Proof the yeast in a little warm water and, when it is creamy, add it and the honey to the rest of the water in a large bowl. Cut the levain into pieces and add it to the liquid. Combine the salt and the two flours, then start adding the dry mixture to the liquid by handfuls, while mixing with a spoon. After you have added several handfuls of flour, you will need to stir the spongy mixture vigorously to dissolve the levain and make sure it is incorporated. Continue adding flour until the dough has come together. Turn the dough out onto a floured surface and knead in the sauteed apples and remaining flour. Knead the dough to a firm consistency with the rest of the flour. (This is a difficult task. My dough remained a bit on the sticky side when I decided it was 'done'.)
Set the dough aside, covered and in a warm place to rise for 1 1/4 hours, until doubled in size.
Cut the dough into 4 pieces and form each into a bâtard or a boule. Place the loaves on a parchment-lined baking sheet and let rise an additional 45 minutes to one hour.
Glaze the loaves (if desired) and slash with a blade.
Bake in an oven preheated to 425* or 450*F, either on the baking sheets or on a baking stone, for between 35 and 40 minutes.
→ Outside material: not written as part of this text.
Relaxed crystal structures

AgTe2 (P21/c), relaxed in r2SCAN+rVV10:
{"group": "P2_1/c", "cell": {"a": 9.135, "b": 4.343, "c": 10.203, "beta": 125.06}, "sites": [["Ag", "4e", 0.7483, 0.2473, 0.6216], ["Te", "4e", 0.9482, 0.8099, 0.8693], ["Te", "4e", 0.5528, 0.7146, 0.3831]]}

For the last 15 minutes of baking, reduce the temperature to between 375* and 400*F.
Note to the advanced baker: You may wish to reduce the amount of yeast to one teaspoon and extend the rising times to give more of a sourdough effect. You can also save a cup of the final dough and let that rise 8 hours if you wish to make the bread again the next day. Take that piece of dough from the 'second refreshment' step to make another batch.